- [EXERCISE BRIEF]
Please repeat the lines below, exactly and only, from the one that holds "for the post-reaction" through the one that holds "Answer: ΔH_298 with respect to the isolated reactants -42.5".

(Stored data)
────

DFT (PBEsol) run on Rb2ZnCl2Br2 in I4/mmm (remark: doubtful) finished: hole mass (harmonic mean over directions) = 1.846 m_e
N12 run on TlKO in C2/m, uniaxial strain ε = +1.6% along [100] finished: hole mass (harmonic mean over directions) = 1.720 m_e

Calculated properties

HSE06 run on PdNiSb (110) surface [F-43m], thickness t = 10.4 Å finished: electronic density of states near the Fermi level (within about 0.2 eV) = 0.455 states/eV per atom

Computed values

Q: What does PW6B95-D3(BJ)//ωB97X-D3(BJ) give for the pre-reaction complex of the gas-phase ligand exchange AlF3 + AlH(CH3)2 → AlHF2 + Al(CH3)2F (singlet state) (remark: not checked against measurements)?
A: The ΔH_298 with respect to the isolated reactants is -160.5 kJ/mol.

Task: estimate the PW6B95-D3(BJ)//ωB97X-D3(BJ) result for the post-reaction complex for the gas-phase ligand metathesis TaF5 + SiH2I2 → TaF4I + SiH2FI (singlet state) (remark: not checked against measurements).
Answer: ΔH_298 with respect to the isolated reactants -39.0 kJ/mol

Q: What does PBE0-D3(BJ)//ωB97X-D3(BJ) give for a reaction intermediate of MoO2F2 + AlH(CH3)2 → MoH(O)2F + Al(CH3)2F (ligand exchange, gas phase) (singlet spin state, old bonds retained alongside the new) (remark: not checked against measurements)?
A: The ΔH_298 with respect to the isolated reactants is -138.4 kJ/mol.

Task: estimate the ωB97M-V//ωB97X-D3(BJ) result for the reactant complex (RC) for the abstraction InCl3(g) + SiH3(g) → InCl2(g) + SiH3Cl(g) (S = 1/2) (remark: not checked against measurements).
Answer: ΔH_298 with respect to the isolated reactants -42.5 kJ/mol

Q: What does r2SCAN-D4//ωB97X-D3(BJ) give for an intermediate of the gas-phase addition Ta((CH3)3CN)(N(CH3)2)3 + BH3 → TaH(BH2NC(CH3)3)(N(CH3)2)3 (singlet spin state, old bonds retained alongside the new) (remark: not checked against measurements)?
A: The ΔH_298 with respect to the isolated reactants is -179.3 kJ/mol.

Task: estimate the PW6B95-D3(BJ)//ωB97X-D3(BJ) result for the reactant complex of the gas-phase reaction Al(CH3CH(CH3)O)(CH3)2 + Si(OH)(OSiH3)3 → Al(CH3)2(OH) + Si(OSiH3)3(OCH(CH3)2) (singlet; second reactant: a molecular model of a lone silanol; surface modeled: silica) (remark: not checked against measurements).
Answer: ΔH_298 with respect to the isolated reactants -103.7 kJ/mol

Task: estimate the ωB97M-V//ωB97X-D3(BJ) result for the pre-reaction complex of the gas-phase ligand exchange Rh(CH2CHCH2)(CO)2 + AlCl3 → RhCl(CO)2 + Al(CH2CHCH2)Cl2 (singlet state) (remark: not checked against measurements).
Answer: ΔH_298 with respect to the isolated reactants -107.2 kJ/mol

Task: estimate the ωB97M-V//ωB97X-D3(BJ) result for an intermediate of the gas-phase ligand exchange Cu(iPr-amd) + BH3 → CuH + BH2N(C(CH3)(NCH(CH3)2))(CH(CH3)2) (singlet, with both the old and the new bonds; iPr-amd: N,N'-diisopropylacetamidinate) (remark: not checked against measurements).
Answer: ΔH_298 with respect to the isolated reactants -252.9 kJ/mol

Task: estimate the r2SCAN-D4//ωB97X-D3(BJ) result for the reactant complex of the gas-phase ligand exchange Rh(C2H4)2(acac) + BH3 → RhH(C2H4)2 + BH2OC(CH3)(CHC(CH3)(O)) (singlet; acac: acetylacetonate) (remark: not checked against measurements).
Answer: ΔH_298 with respect to the isolated reactants -74.8 kJ/mol

Task: estimate the PW6B95-D3(BJ)//ωB97X-D3(BJ) result for the reactant complex of the gas-phase abstraction Ir(EtCp)(cod) + CH3 → Ir(cyclo[C(CHCH3)CHCHCHCH])(cod) + CH4 (doublet; cod: 1,5-cyclooctadiene) (remark: not checked against measurements).
Answer: ΔH_298 with respect to the isolated reactants -4.2 kJ/mol

Task: estimate the ωB97M-V//ωB97X-D3(BJ) result for the pre-reaction complex of the gas-phase ligand exchange CrO2Cl2 + AlH3 → CrH(O)2Cl + AlH2Cl (singlet state) (remark: not checked against measurements).
Answer: ΔH_298 with respect to the isolated reactants -35.8 kJ/mol

Q: What does ωB97M-V//ωB97X-D3(BJ) give for the reactant complex of the gas-phase ligand exchange MoO2F2 + SiH3N(CH3)2 → MoO2(N(CH3)2)F + SiH3F (singlet) (remark: not checked against measurements)?
A: The ΔH_298 with respect to the isolated reactants is -85.1 kJ/mol.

Simulation summary

| formula | space group | case | theory | remark | substitution energy [eV] |
|---|---|---|---|---|---|
| ordered Sn₀.₃₇₅Ge₀.₃₇₅Si₀.₂₅ | Pm, No. 6 | Sb incorporated on the Sn sublattice (Sb_Sn) (next to 1 Ge, 1 Si and 2 Sn), 1-in-12 replacement | LDA | doubtful: it includes the strain energy of another functional's geometry | 0.21 |
| RuAl3 | P42/mnm | In substituting for Al (9-fold site), 1 in 24 | HSE06 | doubtful: it includes the strain energy of another functional's geometry | 0.81 |
| MgV₂O₄ | I4₁/amd, No. 141 | Al incorporated on the Mg sublattice (Al_Mg), 1-in-4 replacement | PBEsol | not the ground state | 0.28 |
| BaCu3O4 | Cmmm | Co substituting for Cu (site 2 of 2), 1 in 12 | PBEsol | doubtful | -0.34 |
Computed values

r2SCAN+rVV10 predicts that Zr2Sb2S7 (C2/m, #12) has a net magnetic moment μ of 0.00 μB/atom.

r2SCAN+rVV10 gives PbFCl-type CaHCl (P4/nmm) a net magnetic moment μ of 0.00 μB/atom.

r2SCAN+rVV10 gives KPt4Ga4 (I4/m, #87) a net magnetic moment μ of 0.00 μB/atom.

r²SCAN predicts that orthorhombic Cs2MoO4 has a net magnetic moment μ of 0.00 μB/atom.

r2SCAN+rVV10 gives NiAs-type NiPo a net magnetic moment μ of 0.00 μB/atom.

r²SCAN gives ErNi2P2 (I4/mmm) (remark: 4f moments left out) a net magnetic moment μ of 0.00 μB/atom.

r2SCAN+rVV10 predicts that Re3Se4Cl (P-1, #2) has a net magnetic moment μ of 0.00 μB/atom.

r²SCAN gives EuRh3B (Pm-3m, #221) a net magnetic moment μ of 1.11 μB/atom.

rev-vdW-DF2 predicts that CaPb2O2Br2 (C2/m) has a net magnetic moment μ of 0.00 μB/atom.

r²SCAN predicts that KCdPO4 (Cc) has a net magnetic moment μ of 0.00 μB/atom.

r2SCAN+rVV10 gives Na2PtGa (F-43m, #216) a net magnetic moment μ of 0.00 μB/atom.

r²SCAN predicts that UCo2GeSi (I4mm, #107) has a net magnetic moment μ of 0.06 μB/atom.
DFT-r2SCAN predicts that HfTiGe (P-62m, No. 189) has a real permittivity ε′ at 633 nm of -1.2 and an imaginary part of the dielectric function at 633 nm of 20. DFT-r2SCAN gives Ti₃CAs (Cmcm, No. 63) a real permittivity ε′ at 633 nm of 1.2 and an imaginary part of the dielectric function at 633 nm of 18. DFT-r2SCAN gives SrSc4In5 (P4/mmm) a real permittivity ε′ at 633 nm of -2.3 and an imaginary part of the dielectric function at 633 nm of 20. DFT-r2SCAN predicts that Th₂RuIr₃Si₄ (P-4m2, No. 115) has a real permittivity ε′ at 633 nm of 7.0 and an imaginary part of the dielectric function at 633 nm of 16. DFT-r2SCAN gives Ta₃Ga₂C (P4₁32, No. 213) a real permittivity ε′ at 633 nm of 4.8 and an imaginary part of the dielectric function at 633 nm of 32. DFT-r2SCAN gives Rh₇Te (Fm-3m, No. 225) a real permittivity ε′ at 633 nm of -22 and an imaginary part of the dielectric function at 633 nm of 36. DFT-r2SCAN predicts that YScPt₄Si₂ (Amm2, No. 38) has a real permittivity ε′ at 633 nm of 13 and an imaginary part of the dielectric function at 633 nm of 19. DFT-r2SCAN predicts that Ni7B3 (P63mc) has a real permittivity ε′ at 633 nm of -3.8 and an imaginary part of the dielectric function at 633 nm of 18. DFT-r2SCAN gives YMgAgCd (F-43m, No. 216) a real permittivity ε′ at 633 nm of -3.2 and an imaginary part of the dielectric function at 633 nm of 6.6. r²SCAN+rVV10 gives CoRh₂Te₆ (C2/m, No. 12) a real permittivity ε′ at 633 nm of 1.9 and an imaginary part of the dielectric function at 633 nm of 20. DFT-r2SCAN predicts that Ba₂PtAg₃ (Fmmm, No. 69) has a real permittivity ε′ at 633 nm of 1.4 and an imaginary part of the dielectric function at 633 nm of 12. DFT-r2SCAN gives La₂PdPt₃Sn₄ (P-4m2, No. 115) a real permittivity ε′ at 633 nm of -1.9 and an imaginary part of the dielectric function at 633 nm of 15. DFT-r2SCAN predicts that Ti2Rh5Si (Pbam) has a real permittivity ε′ at 633 nm of 18 and an imaginary part of the dielectric function at 633 nm of 31. DFT-r2SCAN gives Pd₈Cu₂Te (C2/m, No. 12) a real permittivity ε′ at 633 nm of -8.9 and an imaginary part of the dielectric function at 633 nm of 21. DFT-r2SCAN gives Ti₃Ru₄Al (R-3m, No. 166) a real permittivity ε′ at 633 nm of 26 and an imaginary part of the dielectric function at 633 nm of 34. DFT-r2SCAN predicts that Sc₄MgRh₂ (R-3m, No. 166) has a real permittivity ε′ at 633 nm of 2.0 and an imaginary part of the dielectric function at 633 nm of 13.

First-principles data

Task: estimate the r²SCAN result for MoPd [Pmma, No. 51].
Answer: v_t (polycrystal) 3.013 km/s and elastic Debye temperature θ_D 407.0 K

Q: What does HSE06 give for Ni2B [P63/mmc] (remark: without LO-TO splitting)?
A: The highest Γ-point phonon frequency is 665 cm⁻¹.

| crystal | space group | experimental value | method | remark | result |
|---|---|---|---|---|---|
| BaAl4Se7 | Pc | - | r²SCAN + SOC | - | valence spin splitting 0.00 meV; valence spin splitting coefficient α 0.09 eV Å; conduction spin splitting 0.00 meV |
| TlSrTbBr6 | P-31c | - | r²SCAN+rVV10 shifted to the HSE06 gap | 4f levels left out | onset of direct absorption at 1 per μm 4.82 eV; calculated onset above band gap 0.27 eV; onset of direct absorption at 10 per μm 5.03 eV; direct absorption at 589 nm 0.00 per μm; efficiency of an ideal solar cell 0.5 μm thick by direct absorption 0.0 % |
| tetragonal Zn4Au3Mn | I4/mmm, No. 139 | - | r²SCAN | - | plasma frequency 7.18 eV; rms Fermi velocity 11.8 ×10⁵ m/s; resistivity times mean free path 11.8 ×10⁻¹⁶ Ω m²; lowest plasma frequency 6.44 eV; highest plasma frequency 7.52 eV; resistivity times mean free path along best axis 10.6 ×10⁻¹⁶ Ω m² |
| tetragonal lanthanum manganese oxide (LaMnO3) | P4/mbm, No. 127 | LaMnO3 (Pnma): volume 12.24 Å³/atom (diffraction) | r²SCAN+U | - | volume 12.0 Å³ per atom |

Calculated properties

AcBr3 (P63/m), temperature: 300 | Boltzmann equation in PET-MAD (on a structure that the potential relaxed and DFT didn't) | directionally averaged lattice contribution to the thermal conductivity at 300 K (MLFF + BTE) 1.00 W/(m K) | largest eigenvalue of the κ<sub>l</sub> tensor at 300 K (MLIP + BTE) 1.50 W/(m K) | MLIP-BTE phonon thermal conductivity at 300 K, minimised over all directions 0.70 W/(m K) | κ<sub>L</sub> anisotropy (max/min) at 300 K from the phonon BTE with an ML potential 2.04 | directionally averaged lattice thermal conductivity κ<sub>L</sub> of the isotopically pure crystal at 300 K from the phonon BTE with an ML potential 1.00 W/(m K) | mean relative phonon linewidth at 300 K (BTE, machine-learning potential) 3.7 %
NaLi<sub>2</sub>YSb<sub>2</sub> (P-3m1, no. 164) | HSE06 | theoretical smallest direct gap 1.30 eV | theoretical E<sub>g</sub> (with SOC) 0.20 eV | ρ<sub>calc</sub> 4.51 g/cm3 | E<sub>hull</sub> (compound itself excluded from the hull) 2 meV atom⁻¹
TlMnCl<sub>3</sub> (Pnma, no. 62) | a study of an altermagnet's splitting in HSE06 (with r²SCAN+U's k-mesh correction) | average altermagnetic splitting ⟨ΔE⟩ from HSE06 0.014 eV
YTaOs (P4/nmm, no. 129) | PBE | heat of formation -0.23 eV/atom
Ce3AcTe2F8 (P3m1) | r²SCAN+U (remark: the magnetic order is undecided) | largest local moment 0.95 μB | magnetization 0.14 T | ferromagnetic stabilization energy relative to the lowest competing magnetic order 0.0 meV per magnetic atom
Bi<sub>2</sub>MnSe<sub>4</sub> (C2/m, no. 12) | r²SCAN+rVV10 | ρ<sub>calc</sub> 7.09 g/cm3 | E<sub>hull</sub> (compound itself excluded from the hull) 1 meV atom⁻¹ | cohesive energy 3.34 eV/atom
RbBi2F7 (C2/m) | HSE06 | theoretical smallest direct gap 6.61 eV
GeF2 (P41212) | PBE | heat of formation -2.09 eV/atom [experimental value: GeF2 (P212121): formation enthalpy -157.35 kcal/mol (298 K)]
Calculations on PtCu₁₅ (space group P-6m2) with HSE06 (remark: doubtful: it includes the strain energy of another functional's geometry) yield a formation enthalpy of -0.03 eV atom⁻¹. Calculations on Fe5AlSi4 (space group P4/mmm) with r2SCAN yield a DOS within ~0.2 eV of EF of 0.233 states/eV per atom. With optPBE-vdW, we obtain for Ta4TiAl3 (space group Fmmm) (on the lattice of Zr4TiAl3) a DOS within ~0.2 eV of EF of 1.017 states/eV per atom. Calculations on CoPt (space group P-3m1) (+0.5% biaxial strain in the (0001) plane) with SevenNet-l3i5 (machine-learned potential) (remark: doubtful: it relaxed to a cell whose proportions differ from the given one's by over 8%) yield a strain energy of 1.196 meV/atom and a direction-averaged in-plane stress σip (positive for tension) of 2.678 GPa. Calculations on Sn3Ga (space group Pm-3m) (on the lattice of Cu3Ga) with HSE06 yield a calculated band gap of 0.00 eV. Calculations on Ge₇Si (space group Cm) (uniaxial [100] strain of +2.25%) with GFN1-xTB (tight binding) yield an atomic volume of 24.3 Å^3/atom. With M11, we obtain for C8H10N2O6 (space group P1) (+2.4% uniaxial strain along [100], other dimensions held) a calculated direct band gap of 9.990 eV. With MS-PBEl, we obtain for Ti₃WAlCo (space group Amm2) (remark: doubtful: it includes the strain energy of another functional's geometry) a formation enthalpy of -0.28 eV atom⁻¹. Calculations on Hg3Zn4Te7 (space group R3m) (R3m order with 43% unlike pairs) with LDA (remark: doubtful: the gap is so narrow that the bands may be crossed or inverted) yield a calculated direct band gap of 0.042 eV. With AM05, we obtain for Co₃Zn₄ (space group R-3m) a net magnetic moment μ of 0.53 Bohr magnetons per atom. Calculations on KPrS₂ (space group R-3m) (ε_biax = +1.6% in the (0001) plane) with PBEsol yield a spin polarization near the Fermi level of 100 % and a highest spin moment of any atom of 1.910 μB. Calculations on In₂AlS₄ (space group I-4) with MS-B86bl yield a DOS within ~0.2 eV of EF of 0.352 states/eV per atom.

| crystal | symmetry | functional | remark | result | experimental value |
|---|---|---|---|---|---|
| Sb₄SSe₃Te₂ | R3m | rVV10 | doubtful: the gap is so narrow that the bands may be inverted | m_h* (harmonic average over directions) 0.634 m0 | - |
| MgZnS2 | Pmc21 | PBEsol | - | lowest zone-centre optic mode frequency (negative when imaginary) 63.40 cm^-1; average high-frequency dielectric constant 5.004; static refractive index n(0) averaged over directions 2.237 | - |
| Y2Zr2Zn3Cd | I4mm | PBEsol | - | density of states N(E) averaged over approximately E_F ± 0.4 eV 0.808 states/eV per atom; polycrystalline shear modulus in the Voigt-Reuss-Hill approximation 33.77 GPa; isotropic Young's modulus in the Voigt–Reuss–Hill (VRH) scheme 89.58 GPa; maximum phonon frequency at Γ (simulation cell) 203.5 cm^-1; mixing energy relative to YZrZn₂ and YZrCd₂ in the P4/mmm structure 15.37 meV atom⁻¹; Voigt-Reuss-Hill Poisson ratio ν_VRH 0.327 | - |
| rhombohedral BiFeO₃ | - | MACE-MPA-0 (machine-learned potential) | - | mean atomic volume 13.1 Å^3/atom | volume = 12.47 Å³/atom (295 K, diffraction) |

────

- [YOUR RESPONSE]
Task: estimate the PW6B95-D3(BJ)//ωB97X-D3(BJ) result for the post-reaction complex for the gas-phase ligand metathesis TaF5 + SiH2I2 → TaF4I + SiH2FI (singlet state) (remark: not checked against measurements).
Answer: ΔH_298 with respect to the isolated reactants -39.0 kJ/mol

Q: What does PBE0-D3(BJ)//ωB97X-D3(BJ) give for a reaction intermediate of MoO2F2 + AlH(CH3)2 → MoH(O)2F + Al(CH3)2F (ligand exchange, gas phase) (singlet spin state, old bonds retained alongside the new) (remark: not checked against measurements)?
A: The ΔH_298 with respect to the isolated reactants is -138.4 kJ/mol.

Task: estimate the ωB97M-V//ωB97X-D3(BJ) result for the reactant complex (RC) for the abstraction InCl3(g) + SiH3(g) → InCl2(g) + SiH3Cl(g) (S = 1/2) (remark: not checked against measurements).
Answer: ΔH_298 with respect to the isolated reactants -42.5 kJ/mol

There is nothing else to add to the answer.